What Is Bad Faith in California?
California Insurance Code 1033 defines insurance bad faith as an insurance company acting unreasonably, or without proper cause, in the handling of a client or claim. When someone signs up for insurance, he or she makes a deal: the insurance company agrees to provide coverage according to the terms of the policy if the claimant pays a certain amount for the protection. An insurance company commits bad faith if it fails to fulfill the duties it owes a client based on the language of the policy.
- Interpreting the policy unreasonably
- Denying benefits the policy guarantees
- Misrepresenting facts during conversations with claimants
- Failing to fulfill the standards of a reasonable investigation
- Attempting to settle for an unreasonably low amount
- Delaying the payout of a settlement without a valid reason
- Threatening or coercing the claimant
- Telling the claimant not to hire a personal injury attorney
- Committing insurance fraud
Any unreasonable, unfair or criminal activity on the part of an insurance company during a claim could constitute bad faith. A policyholder may have a case of bad faith if an insurance company does not handle a claim fairly based on the terms of the contract. Holding an insurance company accountable for bad faith could force it to reevaluate the claim. It could also promote institutional changes within the insurance company to prevent future bad faith practices.
Types of Bad Faith Claims
The two main types of bad faith claims are first-party and third-party. A first-party bad faith claim involves an insurance company and its policyholder. A third-party claim involves a claimant that does not have a policy with the insurance company. A first-party claim may be appropriate if the claimant’s insurance provider refused to settle the claim or deal with it fairly. A third-party claim arises when an injured party tries to hold an at-fault party accountable for causing the injury.
Most first-party bad faith claims deal with breaches of contract. The insurance company may have acted outside the terms and conditions of its contract with a policyholder, giving grounds for a contractual dispute. Third-party claims deal instead with liability, or legal responsibility, for damages. A third-party claim asserts that the insurance company should be liable for the actions of its policyholder, who inflicted damage on the person filing the claim. Either type of bad faith claim may be necessary when an insurance company in California fails to fulfill its duties of care to claimants.

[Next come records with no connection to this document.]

In 3.547 2.07 2.828
In 7.076 2.075 2.819
In 1.776 5.134 2.827
In 5.318 5.134 2.827
In -0.002 8.221 2.848
In 3.547 8.226 2.847
In 8.867 -1.004 2.852
In 8.871 5.141 2.852
N 7.095 -4.081 5.011
N 1.786 -1.003 4.971
N 5.309 -1.003 4.971
N 8.866 -1.01 5.014
N 0.009 2.066 4.988
N 3.548 2.06 4.987
N 7.085 2.066 4.987
N 1.774 5.127 4.993
N 5.32 5.126 4.993
N 8.871 5.134 5.014
N 0 8.209 5.011
N 3.547 8.208 5.01
In 8.874 -3.062 5.705
In 5.321 -3.049 5.7
In 0.009 0.015 5.693
In 3.548 0.014 5.709
In 7.085 0.015 5.692
In 1.776 3.084 5.709
In 5.319 3.084 5.71
In 8.862 3.082 5.705
In 0.003 6.157 5.704
In 3.548 6.155 5.699
In 7.092 6.156 5.704
In 1.774 9.24 5.7
N 5.322 -3.066 7.869
N 8.871 -3.071 7.874
N 0.003 0.002 7.864
N 3.548 0.003 7.874
N 7.091 0.002 7.863
N 1.776 3.074 7.874
N 5.32 3.074 7.876
N 8.865 3.072 7.873
N 0.001 6.147 7.873
N 3.548 6.147 7.869
N 7.092 6.146 7.872
N 1.773 9.224 7.87
In 7.094 -4.095 8.571
In 1.773 -1.021 8.577
In 5.323 -1.022 8.578
In 8.867 -1.021 8.569
In 0.001 2.048 8.572
In 3.548 2.05 8.578
In 7.094 2.047 8.576
In 1.775 5.124 8.574
In 5.32 5.124 8.576
In 8.869 5.122 8.568
In 0 8.196 8.571
In 3.548 8.197 8.569
N 5.325 -1.035 10.748
N 8.868 -1.031 10.742
N 0.001 2.039 10.742
N 3.547 2.039 10.746
N 7.093 2.035 10.746
N 1.774 5.114 10.744
N 5.321 5.113 10.747
N 8.866 5.11 10.742
N -0.001 8.186 10.743
N 3.549 8.186 10.742
N 7.096 8.181 10.743
N 1.774 11.256 10.748
In 8.869 -3.081 11.439
In 3.551 -0.01 11.444
In 1.773 3.065 11.442
In 5.321 3.063 11.444
In 8.866 3.062 11.446
In -0.001 6.137 11.444
In 3.547 6.138 11.446
In 1.774 9.205 11.445
In 5.325 9.204 11.447
In -0.004 12.279 11.442
In 7.096 -0.011 11.454
In 7.095 6.134 11.45
N 8.87 -3.091 13.618
N 3.555 -0.022 13.623
N 7.097 -0.022 13.637
N 8.861 3.048 13.628
N 1.773 3.053 13.621
N 5.319 3.054 13.622
N 0.002 6.126 13.625
N 3.545 6.126 13.626
N 7.094 6.122 13.635
N 1.774 9.191 13.627
N 5.329 9.192 13.629
N -0.008 12.268 13.621
In 7.102 -2.074 14.334
In 1.773 0.998 14.305
In 5.323 1.01 14.33
In 8.874 1 14.334
In -0.001 4.076 14.319
In 3.547 4.076 14.32
In 7.088 4.072 14.334
In 1.773 7.144 14.337
In 5.317 7.144 14.334
In 8.866 7.155 14.328
In -0.005 10.217 14.315
In 3.552 10.216 14.316
N 7.113 -2.086 16.517
N 1.773 0.981 16.472
N 5.325 1.012 16.509
N 8.881 0.984 16.515
N 0.007 4.066 16.494
N 3.539 4.066 16.495
N 7.077 4.059 16.517
N 1.773 7.13 16.521
N 5.309 7.129 16.515
N 8.865 7.157 16.508
N -0.01 10.204 16.487
N 3.557 10.203 16.488
In 8.896 -3.091 17.225
In 3.548 -0.034 17.17
In 7.093 -0.03 17.186
In 1.773 3.022 17.162
In 8.86 3.039 17.188
In 5.294 3.054 17.225
In 0.005 6.096 17.215
In 3.542 6.097 17.215
In 7.097 6.115 17.186
In 1.773 9.193 17.173
In 5.329 9.183 17.188
In -0.001 12.255 17.17
N 3.561 -0.049 19.328
N 1.773 2.971 19.324
N 1.773 9.198 19.347
N -0.014 12.241 19.328
N 8.95 -3.076 19.436
N 7.092 -0.038 19.362
N 8.837 3.026 19.367
N 5.24 3.069 19.436
N 0.016 6.068 19.416
N 3.53 6.068 19.416
N 7.098 6.107 19.362
N 5.352 9.17 19.367
In 5.31 0.985 20.031
In 8.87 0.974 20.038
In 5.319 7.119 20.037
In 8.88 7.13 20.031
In 1.773 7.165 20.037
In -0.02 10.206 20.032
In 3.566 10.206 20.032
In 7.129 -2.085 20.054
In 1.773 0.938 20.084
In 0.124 4.028 20.135
In 3.422 4.028 20.134
In 7.061 4.059 20.054
N 7.221 -2.097 22.233
N 1.773 0.862 22.178
N 5.318 1.003 22.203
N 8.88 0.954 22.211
N 6.968 4.048 22.233
N 5.309 7.098 22.211
N 8.871 7.148 22.203
N 1.773 7.212 22.202
N -0.068 10.176 22.201
N 3.615 10.176 22.201
N 0.542 4.004 22.458
N 3.005 4.004 22.458
In 3.528 -0.034 22.845
In 0.019 12.255 22.845
In 9.017 -3.132 22.931
In 7.092 -0.034 22.901
In 5.172 3.013 22.93
In 8.804 3.031 22.888
In 7.098 6.111 22.901
In 0.047 6.204 22.929
In 3.5 6.203 22.929
In 5.386 9.175 22.888
In 1.773 9.265 22.876
C 1.773 3.735 23.112
N 1.773 3.393 24.47
N -0.018 0.031 25.026
N 3.565 0.03 25.026
N 1.773 9.263 25.046
N 8.893 -3.057 25.066
N 5.34 -3.048 25.054
N 7.096 0.018 25.063
N 5.296 3.088 25.066
N 8.85 3.097 25.054
N -0.001 6.212 25.072
N 3.548 6.211 25.071
N 7.093 6.163 25.063
In 1.773 1.032 25.577
In 3.557 -2.025 25.738
In 0.011 4.15 25.665
In 3.536 4.15 25.664
In -0.01 10.265 25.738
In 8.865 -5.11 25.758
In 7.108 -2.027 25.753
In 5.324 1.034 25.757
In 7.081 4.117 25.753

Damages Available in a Bad Faith Lawsuit
A civil bad faith lawsuit serves to reimburse the injured party, not to bring criminal charges against the insurance company. A successful bad faith lawsuit in California could force the insurance company to pay the claimant a financial award for damages.
- Good faith settlement for the original claim
- Interest on late payments
- Penalties and fines for breach of contract or fraud
- Legal fees and court costs
- Pain and suffering
- Punitive damages
Filing a bad faith claim against an insurance company in California could be the right course of action for a claimant who believes the insurer has not dealt with the claim according to the state’s rules and requirements. A bad faith claim may be the only way to obtain a financial award from an insurance company.